With just 28 seats, Mr Sayeed is not in as strong a position as he may have liked since both the National Conference and the Congress picked up way more seats than their rivals bargained for, with the Congress becoming the only party to win seats in all the three regions of the state — the Valley, Jammu and Ladakh. If the chief minister is sought to be weakened further through reckless play by his alliance partner, then it would be handing an easy advantage to extremist tendencies.
This brings us to the question of the special conjuncture — a happy one — that Kashmir finds itself in today, a “sweet spot”. Ordinary Kashmiris have long realised that the ’90s were Kashmir’s lost decade.
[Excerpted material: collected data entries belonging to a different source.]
Simulation summary

Sc6N5 in C2/m, monoclinic by vdW-DF3-opt1 (remark: doubtful: it includes the strain energy of another functional's geometry) => formation energy -2.06 eV/atom
IrTi2O5 in C2/m, monoclinic by DFT-PBEsol (remark: doubtful) => formation energy -2.17 eV/atom
Rh8Mo in I4/mmm, tetragonal by DFT-r2SCAN => formation energy -0.14 eV/atom
PuOI in P4/nmm, tetragonal by SevenNet-0 (machine-learned potential) (remark: doubtful: it includes the strain energy of another functional's geometry) => formation energy -2.39 eV/atom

[CCSD(T)//ωB97X-D3(BJ)] gas-phase ion-pair formation e⁻ + SiMeI3 → SiMeI2⁺ + I⁻ + e⁻ (remark: not checked against measurements): thermochemical threshold energy at 0 K = 7.00 eV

DFT results

Calculations on an O atom (bonded to 3 In and 1 Zn; 3.84 Å from the defect) at interstitial H (charge +1; as a hydroxyl; nearest metals Ga at 2.3 Å, Ga at 2.7 Å, In at 2.8 Å, Zn at 2.9 Å and In at 3.0 Å) in a-InGaZnO4 (cooling rate 3 K/ps) with DFT-r2SCAN (remark: such values missed their lab check; a learned potential made the glass; includes a lasting rearrangement of the glass; the sign means little, as η is near 1) yield a C_Q (e²qQ/h) of ¹⁷O of -1.45 MHz and an asymmetry ηQ of the quadrupole coupling tensor of 0.98.
With DFT-r2SCAN, we obtain for an O atom (bonded to 4 In; 2.88 Å from the defect) at an O vacancy holding two H (charge +2; as one H on metal and a hydroxyl; the missing O was bonded to 1 In and 2 Ga; nearest metals In at 1.8 Å, Ga at 1.8 Å, Ga at 2.7 Å, Ga at 2.9 Å and Ga at 3.5 Å) in a-InGaO (In:Ga = 3:1) (remark: such values missed their lab check; a learned potential made the glass) a C_Q (e²qQ/h) of ¹⁷O of 2.48 MHz and an asymmetry ηQ of the quadrupole coupling tensor of 0.62.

compound & symmetry & theory & reflectance (450 nm) [%] & reflectance (550 nm) [%] & reflectance (633 nm) [%] & reflectance (650 nm) [%] \\
\hline
Pt5Pd5Hf2 & C2/m, monoclinic & DFT-r2SCAN & 56 & 56 & 57 & 58 \\
Ga2ZnPdSr2 & Ibam, orthorhombic & DFT-r2SCAN & 53 & 59 & 59 & 59 \\
CaLaPt4In2 & P-6m2 & DFT-r2SCAN & 47 & 49 & 55 & 57 \\
Sc2Y2CSb2 & I4/mmm, tetragonal & DFT-r2SCAN & 39 & 32 & 32 & 33 \\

r2SCAN meta-GGA gives AlCrV [P3m1] a reflectance (450 nm) of 53 %, a reflectance (550 nm) of 56 %, a reflectance (633 nm) of 50 % and a reflectance (650 nm) of 50 %.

{"formula": "rutile (TiO₂)", "case": "point defect N_O", "xc": "DD-RSH-CAM", "remark": "an unsure finite-size correction; this method missed its lab check", "(+5/+4) level relative to the valence band maximum [eV]": 1.67, "(+5/+4) level's depth below the conduction band minimum [eV]": 2.41}
{"formula": "alpha-quartz SiO2", "sg": "P3221", "case": "Re on Si's site, net spin 1 μB at charge 0 and 2 μB at charge -1, in a metastable form at charge -1", "xc": "HSE06", "(0/-1) level relative to the valence band maximum [eV]": 5.84, "(0/-1) level's depth below the conduction band minimum [eV]": 1.98}
{"formula": "C", "sg": "Fd-3m", "case": "Ru on C's site, in its lowest form at each charge", "xc": "HSE06", "(+1/0) level relative to the valence band maximum [eV]": 0.07, "d(ET − EV)/dp, +1/0 level [meV/GPa]": -1, "linear pressure coefficient of E_CBM − ε(+1/0) [meV/GPa]": 6}
{"formula": "hexagonal CdSe", "case": "point defect Znᵢ", "xc": "HSE06 + a hydrogenic model with r2SCAN's band mass", "remark": "a lower state may be missing; the guest may have taken a host atom's site; spin-orbit coupling matters here, and is left out; this method missed its lab check", "(+2/+1) level relative to the valence band maximum [eV]": 1.52, "(+2/+1) level's depth below the conduction band minimum [eV]": 0.07}
{"formula": "α-SnO", "sg": "P4/nmm, #129", "case": "point defect Clᵢ", "xc": "DD-RSH-CAM + a hydrogenic model with r2SCAN's band mass", "remark": "an unsure finite-size correction; a lower state may be missing; the host's gap may be too wide; this method missed its lab check", "(+1/0) level relative to the valence band maximum [eV]": 0.49, "(+1/0) level's depth below the conduction band minimum [eV]": 0.01}
{"formula": "free-standing 2H-WSe₂ monolayer with an adsorbed C atom", "xc": "r2SCAN+rVV10 + SOC", "remark": "the same atoms are lower as another defect; such values missed their lab check", "(0/-1) level relative to the valence band maximum [eV]": 1.53, "(0/-1) level's depth below the conduction band minimum [eV]": -0.11, "ε(0/-1) − E_vac [eV]": -3.56}
{"formula": "substrate-free 1L 2H-MoS₂ containing an intralayer N interstitial", "xc": "dielectric-dependent range-separated hybrid r2SCAN", "remark": "the same atoms are lower as another defect; such values missed their lab check", "(+1/0) level relative to the valence band maximum [eV]": 0.41, "(+1/0) level's depth below the conduction band minimum [eV]": 2.34, "ε(+1/0) − E_vac [eV]": -6.25, "(0/-1) level relative to the valence band maximum [eV]": 1.96, "(0/-1) level's depth below the conduction band minimum [eV]": 0.79, "ε(0/-1) − E_vac [eV]": -4.70}
{"formula": "h-BN", "sg": "P6₃/mmc, #194", "case": "point defect Asᵢ", "xc": "r2SCAN+rVV10 with HSE06 band edges", "remark": "a lower state may be missing; a charge may not be stable; an unsure finite-size correction; the host's gap may be too narrow", "(+3/+2) level relative to the valence band maximum [eV]": 0.13, "(+3/+2) level's depth below the conduction band minimum [eV]": 5.39}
{"compound": "Cu2CdSnTeSe3", "space_group": "Cm", "method": "DFT-HSE06", "HSE06 bulk modulus [GPa]": 53, "modulus of rigidity from HSE06 [GPa]": 22, "HSE06 Young's modulus [GPa]": 58.1}
{"compound": "stannite-type CZGeS", "method": "DFT-HSE06", "HSE06 bulk modulus [GPa]": 77, "modulus of rigidity from HSE06 [GPa]": 35, "HSE06 Young's modulus [GPa]": 92}
{"compound": "La2PtSi3", "space_group": "P6/mmm", "method": "DFT-HSE06", "HSE06 bulk modulus [GPa]": 104, "modulus of rigidity from HSE06 [GPa]": 70, "HSE06 Young's modulus [GPa]": 172}
{"compound": "ordered CdSe0.875S0.125", "space_group": "F-43m", "method": "DFT-HSE06", "HSE06 bulk modulus [GPa]": 52, "modulus of rigidity from HSE06 [GPa]": 17, "HSE06 Young's modulus [GPa]": 46}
Y$_4$As$_2$Te$_3$ (P$\bar{6}$m2)
functional: r2SCAN
wavenumber of the lowest-lying optical phonon at the Brillouin zone centre (negative if imaginary): -39.61 1/cm

PbSi7 (Amm2)
functional: PBEsol
wavenumber of the lowest-lying optical phonon at the Brillouin zone centre (negative if imaginary): 33.41 1/cm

Computed values

When chalcopyrite ZnSiP₂ in I4̄2d is calculated with LDA, the elastic stiffness coefficient c44 is 75.62 GPa.
When a sheet of TiTe2 in R3m (2 layers) is calculated with PBE+SOC (remark: doubtful), the vacuum work function is 5.22 eV. In experiments on TiTe2 (1T-CdI2 type, P-3m1), the work function is 5.5 eV ((001) face, very-low-energy electron diffraction).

In the main, they fell for the Pakistan-inspired illusion that a revolutionary situation was at hand. But it soon became clear to all, including to Pakistan, that the capacity of the Indian state to defend its interests had been vastly underestimated.
Kashmir’s simple folk suffered a double blow. Their so-called liberators — the terrorists who came from Pakistan and the home-grown jihadists — killed more Muslim Kashmiris than suffered at the hands of the Indian security forces, as scholarly writing and episodic evidence alike show. The Pakistani journalist-author Arif Jamal offers a specially sturdy endorsement of this.
Subsequent events took a heavy toll of indigenous support for a cause that had been nursed with external help, and some 10 years on the structures sustained by ground-level encouragement to extremist and terrorist violence have withered, effectively speaking. Occasional militant strikes do not disprove this.
Something else has also happened, meanwhile. Pakistan’s capacity for mischief has been vastly degraded partly because Islamabad has lost credibility in the Valley (no matter how many meetings Pakistan’s high commissioners in Delhi have with Hurriyat leaders), and also because using the instrument of terrorism as state policy has begun to bite Pakistan hard. Its repeated attempts to infiltrate and shoot and kill on the Line of Control are but flickering flames of a dying lamp.
The context offers India the opportunity of a generation to stabilise Kashmir on a humanitarian basis. For instance, prisoners who are not serving time for brutal murders can be set free and helped with rehabilitation. This would be a meaningful gesture with Valley-wide appeal, unlike the case of Aalam. Young Kashmiris who had crossed over to the other side of the LoC in the militancy years (many are virtual hostages there) but yearn to return home could also be encouraged to do so. Some of these young people could go astray again, but structures to absorb them are no longer standing. A good deal depends on the wisdom we can summon.